Phyllis Chesler is a Jewish American writer, psychotherapist, and professor emerita of psychology and women's studies at the College of Staten Island (CUNY). She is known as a feminist psychologist, and is the author of thirteen books including the best-seller Women and Madness, and the recent publications The Death of Feminism and The New Anti-Semitism.
Chesler was born in New York to Jewish immigrants. She attended Bard College, where for two years she had a relationship with a fellow student from Afghanistan. She was briefly married to him in 1961, during which time the couple lived in Afghanistan, in the capital city of Kabul, in the large, polygamous household of her father-in-law. She credits this experience with inspiring her to become an ardent feminist. After a traumatic marriage and divorce in Afghanistan, Chesler returned to the United States to graduate from Bard College. In 1969, she earned a Ph.D. in psychology at the New School for Social Research and embarked on her career as a professor and a psychotherapist in private practice.
In 1969, she cofounded the Association for Women in Psychology. In 1972, she published Women and Madness.

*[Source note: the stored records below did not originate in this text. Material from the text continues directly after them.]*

Learned estimates of DFT results for possibly hypothetical materials

At the ML-HSE06 level, C9H14ClNbO6 (space group C2/c, #15) shows an estimated band gap E_g of 4.0 eV.
At the ML-HSE06 level, BaZn37Ag11Pd14 (space group Cm, #8) shows an estimated band gap E_g of 0.0 eV.
At the ML-HSE06 level, ordered Mg0.2Zn0.8Te (space group P3m1, #156) shows an estimated band gap E_g of 2.3 eV.
According to ML-HSE06, Zn(H2SO4)2(HSO4)2 (space group P21/c) has an estimated band gap E_g of 7.7 eV.
According to ML-HSE06, ordered Sr0.6Ca0.4O (space group P-3m1, #164) has an estimated band gap E_g of 4.9 eV.
At the ML-HSE06 level, MgGa3S6 (space group P1, #1) shows an estimated band gap E_g of 1.9 eV.
According to ML-HSE06, Ta4Nb2Ni9S24 (space group Cmm2, #35) has an estimated band gap E_g of 1.3 eV.
According to ML-HSE06, ZrZnP2 (space group P3m1, #156) has an estimated band gap E_g of 0.1 eV.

{"formula": "Na2Li3Si5N5", "sg": "P21", "xc": "ML-DFT (r2SCAN)", "electronic permittivity by r2SCAN": 5.29}
{"formula": "monoclinic TaZnCaN3", "sg": "#9", "xc": "ML-hybrid DFT (HSE06)", "electronic permittivity": 5.22}
{"formula": "rhombohedral V4Sr3O12F2", "sg": "#166", "xc": "ML-hybrid DFT (HSE06)", "electronic permittivity": 3.45}
{"formula": "tetragonal KClO4", "sg": "#88", "xc": "ML-hybrid DFT (HSE06)", "electronic permittivity": 2.16}
{"formula": "Ti2Tl4TeSeO12", "sg": "R3", "xc": "ML-DFT (r2SCAN)", "electronic permittivity by r2SCAN": 5.64}
{"formula": "aluminate sodalite Al6Sr4O12S", "xc": "ML-hybrid DFT (HSE06)", "electronic permittivity": 2.61}
{"formula": "tetragonal ZnMgF4", "sg": "#88", "xc": "ML-DFT (r2SCAN)", "electronic permittivity by r2SCAN": 2.19}
{"formula": "monoclinic NaLuS2O8", "sg": "#12", "xc": "ML-hybrid DFT (HSE06)", "electronic permittivity": 2.41}
{"formula": "monoclinic W2V2O11", "sg": "#14", "xc": "ML-hybrid DFT (HSE06)", "electronic permittivity": 5.21}
{"formula": "BaLa2S4", "sg": "I-42d", "xc": "ML-DFT (r2SCAN)", "electronic permittivity by r2SCAN": 6.44}
{"formula": "rhombohedral P2Te2Se", "sg": "#166", "xc": "ML-r²SCAN and r²SCAN+rVV10", "electronic permittivity": 31.7}
{"formula": "hexagonal ZnY2As2Se", "sg": "#186", "xc": "ML-r²SCAN and r²SCAN+rVV10", "electronic permittivity": 10.3}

{"compound": "Cd2Sb3I", "space_group": "Pbca, no. 61", "system": "substitutional W impurity at the Sb site, in the growth that favours it most", "method": "ML-r²SCAN with HSE06 band edges", "remark": "further charges may be stable", "defect formation energy at mid-gap [eV]": 4.01}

InZr$_{2}$TiN$_{5}$ (100) [Cmc2$_{1}$, no. 36]
functional: ML-r2SCAN
surface energy γ: 1.61 J/m2

silver gallium ditelluride (110) [I-42d, no. 122]
functional: ML-RPBE
E$_{ad}$ of O using RPBE: 1.60 eV

amorphous Te-doped Al$_{2}$O$_{3}$ (17 cation % Te)
functional: ML-r2SCAN+rVV10
remark: a learned potential made the glass
E$_{form}$: -2.81 eV atom⁻¹

C6H9NO5S [P21]
functional: ML-r2SCAN+rVV10
hole effective mass: 8.7 m_e

Si$_{1-x}$Ge$_{x}$ (x = 0.53125)–GaAs$_{1-x}$P$_{x}$ (x = 0.625) heterointerface (substrate: GaAs(001))
functional: ML-HSE06 + SOC
remark: this method failed a lab check
VBO (Si$_{0.46875}$Ge$_{0.53125}$ − GaAs$_{0.375}$P$_{0.625}$): 0.38 eV

SiSeS [P2$_{1}$/c, no. 14], Sc incorporated on the Si sublattice (ScSi)
functional: an ML model of the study of a defect (r2SCAN+rVV10, against HSE06's band edges)
remark: further charges may be stable
defect formation energy for a midgap Fermi level, minimized over the allowed atomic chemical potentials: 1.31 eV

monolayer ZrSe2 on RuAl(110)
functional: ML-r2SCAN+rVV10
work of separation without relaxation: 1.48 J/m2

amorphous arsenic-tellurium-selenium (8 at.% As, 4 at.% Te and 88 at.% Se)
functional: ML-r2SCAN+D3
remark: a learned potential made the glass
estimated E$_{gap}$ (excl. tail states): 1.55 eV

P42/mnm RuO2(101) on I4/mcm TiSb2(112)
functional: ML-r2SCAN+rVV10
remark: this method failed a lab check
work of separation per unit area: 2.41 J/m2

PdTe2 on 6H-SiC(000-1)
functional: ML-r2SCAN with HSE06 band edges
remark: this method failed a lab check
n-type barrier height: 1.30 eV

Hf$_{3}$Cu$_{5}$Sn$_{2}$O$_{15}$ [Pc, no. 7], temperature: 300
functional: ML-r2SCAN
direction-averaged phonon thermal conductivity of the isotopically pure crystal at room temperature from the Boltzmann transport equation with r2SCAN: 4.8 W/(m K)

lanthanum orthovanadate (100) [I4$_{1}$/amd, no. 141]
functional: ML-RPBE
E$_{ad}$ of H using RPBE: 0.35 eV

Ho5Os2Te2 [Cmce]
functional: ML-r2SCAN
modulus of rigidity: 28.5 GPa

a-Si-Mg-O (cation ratio Si:Mg = 66:34)
functional: ML-r2SCAN
remark: a learned potential made the glass
E$_{form}$: -2.91 eV atom⁻¹

HfTa$_{8}$ [Imma, no. 74]
functional: ML-r2SCAN
free-carrier plasma frequency: 5.59 eV

KMnP [P4/nmm, no. 129]
functional: ML-r2SCAN and HSE06
high-frequency dielectric constant ε$_{∞}$: 6.22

Estimates, from a fitted model

Columns: ML-estimated band gap energy [eV]; ML-estimated thermal conductivity κ [W/m·K]; ML-estimated bulk modulus [GPa]
Zr2N2O7 3.49, 3.2, 76
CeGaSe2O 1.42, 1.3, 66
tetragonal K0.3Rb0.7O3 (#140) 2.60, 0.9, 18.4
K2TeF6 5.03, 1.0, 22.2
barium ozonide 1.82, 1.1, 24.4
Nd2Ag2Sb2S9 1.61, 0.74, 48.0
SnBa2 0.66, 0.70, 21.6
LiEuAsSe3 1.54, 1.0, 33.0
Ca2.66La1.34Bi3 0.15, 1.6, 41.6
Cd4SrBa2Se7 2.19, 0.66, 42.6
Cs0.9K0.1FeMo2O8 2.27, 2.2, 29.1
Cd0.2Zn0.8In2Te4 1.42, 1.6, 30.5
LiInBr4O12 4.89, 1.3, 24.4
TeF3.35Br0.65 4.45, 0.8, 16.9
BiOsS 0.59, 6.3, 135
Sr1.89La0.11FeSbO6 2.36, 3.6, 161
AlSb0.45As0.55 1.68, 24, 67
SrCsCO3F 6.36, 1.2, 47.4
R3m Mo0.23W0.77S2 2.09, 72, 58
FeLiS2 1.19, 7.7, 45.2
Y0.92Nd0.08VO4 3.71, 8, 130
Bi4Sr7Se13 0.99, 0.71, 45.2
cubic Rb0.06K0.94I (#225) 5.95, 1.8, 12.1
Ga6Ti2Ba2O15 3.71, 2.1, 112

Chesler taught one of the first Women's Studies classes at Richmond College in New York City during the 1969-1970 school year. During her time at Richmond College, she established many services for female students, including self-defense classes, a rape crisis center, and a child care center. She is one of five cofounders of The National Women's Health Network and is a charter member of the Women's Forum. She was an editor at large and columnist for the magazine On The Issues.
Chesler has recently become known for her campaign against what she considers to be a “new anti-Semitism”. She has written about this concept in her book The New Anti-Semitism: The Current Crisis and What We Must Do About It (2003).